▸ **Task instructions**
According to the text on reinsurance capacity and retentions in the CEE region, what level did global reinsurance capital reach in the first nine months of 2010?

(Supplied text Opens)

CEE Renewals: Capacity & Retenions

This week – if nothing really sensational happens in the CEE/CIS (re)insurance markets – we’ll be posting insights about regional trends during the 2011 January renewal season. Today, our experts speak about the reinsurance capacity demand and supply in CEE and changes in retention levels of local ceding companies.

According to Aon Benfield, in the first nine months of 2010 the global reinsurance capital exceeded the record level set at 2007 and reached US$470 billion. The 17% capital increase on 9M 2009 was predominantly achieved due to realised and unrealised investment returns. Just as the broker predicted at the Monte-Carlo Rendez-Vous, deployment of the additional capital remained the key task for the industry. In the absence of attractive M&A targets and in presence of extremely low interest rates, ample capacity flew into basically all key regions of the world, and CEE was no exception.
Experts don’t give an exact capacity figure for the region; however, according to Guy Carpenter estimations, nat cat capacity, which takes up the bulk of the total volume, reached around EUR1 billion, with approximately EUR300-400 million allocated for risk excess of loss.
Opinions vary on whether this figure is enough or more than enough for CEE. “In the recent years, ceding companies have been actively increasing demand for cat protection, therefore Hannover Re considers the existing capacity in the segment quite sufficient and did not register a major increase during the January 2011 renewal season”, Alexander Guerassimenko, senior CEE treaty underwriter  at Hannover Re, told our blog. Hamish Dowlen, Guy Carpenter’s senior vice-presidend responsible for the region, believes the existing capacity was even “in over-supply”.

(Supplied text Closes)
(Material supplied Opens)

Relaxed structures: Pt5Ag3

In Pt5Ag3, a fraction x of the Pt atoms was replaced by Pd. Every composition used one cell of 8 atoms with 5 of these sites, and the atoms and the lattice relaxed.

Pt5Ag3 (Amm2), relaxed in HISS:
{"group": "Amm2", "cell": {"a": 2.752, "b": 16.216, "c": 5.65}, "sites": [["Ag", "2a", 0, 0, 0.4834], ["Ag", "4e", 0.5, 0.1229, 0.7281], ["Pt", "2a", 0, 0, 0.0044], ["Pt", "4d", 0, 0.2466, 0.4664], ["Pt", "4e", 0.5, 0.1297, 0.217]]}

PdPt4Ag3 (Amm2), relaxed in PBEsol:
{"group": "Amm2", "cell": {"a": 2.763, "b": 15.954, "c": 5.604}, "sites": [["Ag", "2a", 0, 0, 0.4736], ["Ag", "4e", 0.5, 0.122, 0.7276], ["Pd", "2a", 0, 0, 0.9926], ["Pt", "4d", 0, 0.2487, 0.473], ["Pt", "4e", 0.5, 0.1297, 0.2217]]}

Pd3Pt2Ag3 (Amm2), relaxed in PBEsol:
{"group": "Amm2", "cell": {"a": 2.764, "b": 15.774, "c": 5.624}, "sites": [["Ag", "2a", 0, 0, 0.4755], ["Ag", "4e", 0.5, 0.1241, 0.7276], ["Pd", "2a", 0, 0, 0.992], ["Pd", "4d", 0, 0.2486, 0.4729], ["Pt", "4e", 0.5, 0.1293, 0.2211]]}

Pd3Pt2Ag3 (Amm2), relaxed in HISS:
{"group": "Amm2", "cell": {"a": 2.782, "b": 15.832, "c": 5.728}, "sites": [["Ag", "2a", 0, 0, 0.4722], ["Ag", "4e", 0.5, 0.1241, 0.7296], ["Pd", "2a", 0, 0, 0.9953], ["Pd", "4d", 0, 0.2475, 0.4715], ["Pt", "4e", 0.5, 0.1308, 0.2204]]}

Pd4PtAg3 (Pm), relaxed in PBEsol:
{"group": "Pm", "cell": {"a": 5.563, "b": 2.764, "c": 8.4, "beta": 108.75}, "sites": [["Ag", "1a", 0.5268, 0, 0.9988], ["Ag", "1b", 0.1509, 0.5, 0.7521], ["Ag", "1b", 0.3927, 0.5, 0.2481], ["Pd", "1a", 0.0153, 0, 0.0017], ["Pd", "1a", 0.2761, 0, 0.502], ["Pd", "1b", 0.6534, 0.5, 0.7438], ["Pd", "1b", 0.9003, 0.5, 0.2559], ["Pt", "1a", 0.7739, 0, 0.4976]]}

Pd5Ag3 (Amm2), relaxed in r2SCAN:
{"group": "Amm2", "cell": {"a": 2.799, "b": 15.978, "c": 5.618}, "sites": [["Ag", "2a", 0, 0, 0.4728], ["Ag", "4e", 0.5, 0.125, 0.7287], ["Pd", "2a", 0, 0, 0.9845], ["Pd", "4d", 0, 0.2488, 0.475], ["Pd", "4e", 0.5, 0.1276, 0.2231]]}

Pd5Ag3 (Amm2), relaxed in PBEsol:
{"group": "Amm2", "cell": {"a": 2.772, "b": 15.796, "c": 5.574}, "sites": [["Ag", "2a", 0, 0, 0.4735], ["Ag", "4e", 0.5, 0.1249, 0.7283], ["Pd", "2a", 0, 0, 0.9854], ["Pd", "4d", 0, 0.2489, 0.4748], ["Pd", "4e", 0.5, 0.1277, 0.2228]]}

Relaxed point defects in BiIn2Te3 (Immm)

Each is one defect in a periodic cell, named by the atoms that it adds and removes. Nearby atoms may have rearranged, and its site needn't be the most stable one. Unless it was free, the lattice is the bulk crystal's, which may come from another functional.

One interstitial S atom (Bi12In24STe36), relaxed in r2SCAN+rVV10 with the lattice free:
73
Lattice="0.0001 12.61 -0.0007 13.4246 18.9148 -0.0012 26.8493 56.7436 -13.5734" pbc="T T T"
Bi 26.824 63.035 -13.554
Te 31.329 66.187 -13.559
Te 31.329 72.492 -13.56
Bi 35.834 81.949 -13.555
Te 24.617 56.73 -11.596
Te 29.091 69.34 -11.382
Te 33.568 75.645 -11.382
In 24.617 53.598 -11.3
In 24.617 59.862 -11.3
In 29.077 59.898 -11.325
Te 24.617 63.035 -11.321
Te 29.091 63.035 -11.338
In 29.077 66.171 -11.325
In 33.581 66.203 -11.325
Te 33.568 69.34 -11.339
In 33.581 72.476 -11.325
In 22.029 44.121 -9.061
In 17.941 50.425 -9.057
In 27.205 56.731 -9.062
In 31.294 63.034 -9.058
Te 17.905 40.967 -9.042
Te 22.34 47.239 -9.024
Te 17.905 47.272 -9.043
In 22.393 50.426 -9.022
In 26.841 50.426 -9.022
Te 22.34 53.612 -9.025
Te 26.894 53.612 -9.025
Te 26.894 59.849 -9.025
S 24.617 56.73 -8.675
Bi 15.682 34.644 -6.779
Bi 20.127 40.949 -6.779
Bi 15.682 40.987 -6.779
Te 15.675 44.12 -6.788
Bi 20.127 47.292 -6.779
Te 20.135 50.425 -6.789
Te 24.617 50.425 -6.775
Te 15.671 37.815 -6.731
Te 20.138 44.12 -6.731
Bi 24.617 47.259 -6.713
Bi 24.617 53.591 -6.714
Te 24.617 44.12 -6.207
In 13.436 31.511 -4.572
In 22.373 50.425 -4.573
Te 8.929 22.053 -4.512
Te 8.929 28.358 -4.513
Te 13.456 28.358 -4.513
Te 13.456 34.663 -4.513
Te 17.905 34.663 -4.514
In 17.923 37.816 -4.533
Te 17.905 40.968 -4.514
In 17.886 44.12 -4.533
In 8.746 25.206 -4.396
In 13.639 37.816 -4.397
Te 6.685 18.901 -2.299
Te 11.192 25.206 -2.262
Te 11.192 31.511 -2.31
Te 15.7 31.51 -2.3
Te 6.691 12.596 -2.198
In 6.705 15.758 -2.215
In 6.705 22.043 -2.216
In 11.192 22.056 -2.237
Te 15.693 25.205 -2.199
In 11.192 28.356 -2.237
In 15.68 28.368 -2.216
In 15.68 34.653 -2.217
Bi 8.949 18.901 -0.091
Bi 13.436 31.511 -0.092
Te 0.015 3.143 -0.007
Te 0.015 9.439 -0.007
Bi 4.488 12.596 -0.005
Te 8.945 15.744 -0.007
Bi 4.472 18.901 -0.005
Te 8.945 22.058 -0.008

Relaxed crystal structures

HgAu2SiTeS3 (Cm), relaxed in r2SCAN+rVV10:
{"group": "Cm", "cell": {"a": 8.633, "b": 7.82, "c": 7.181, "beta": 127.9}, "sites": [["Au", "4b", 0, 0.1951, 0], ["Hg", "2a", 0.3283, 0, 0.5078], ["Si", "2a", 0.8812, 0, 0.5088], ["Te", "2a", 0.2523, 0, 0.8215], ["S", "2a", 0.7607, 0, 0.6957], ["S", "4b", 0.3245, 0.2786, 0.2985]]}

Au2SiTeS2 (Fmmm), relaxed in r2SCAN+rVV10:
{"group": "Fmmm", "cell": {"a": 16.194, "b": 7.562, "c": 12.251}, "sites": [["Au", "16j", 0.25, 0.25, 0.128], ["Si", "8g", 0.0958, 0, 0], ["Te", "8h", 0, 0.2588, 0], ["S", "16n", 0.1678, 0, 0.1465]]}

(Material supplied Closes)

▸ **Completed task**
US$470 billion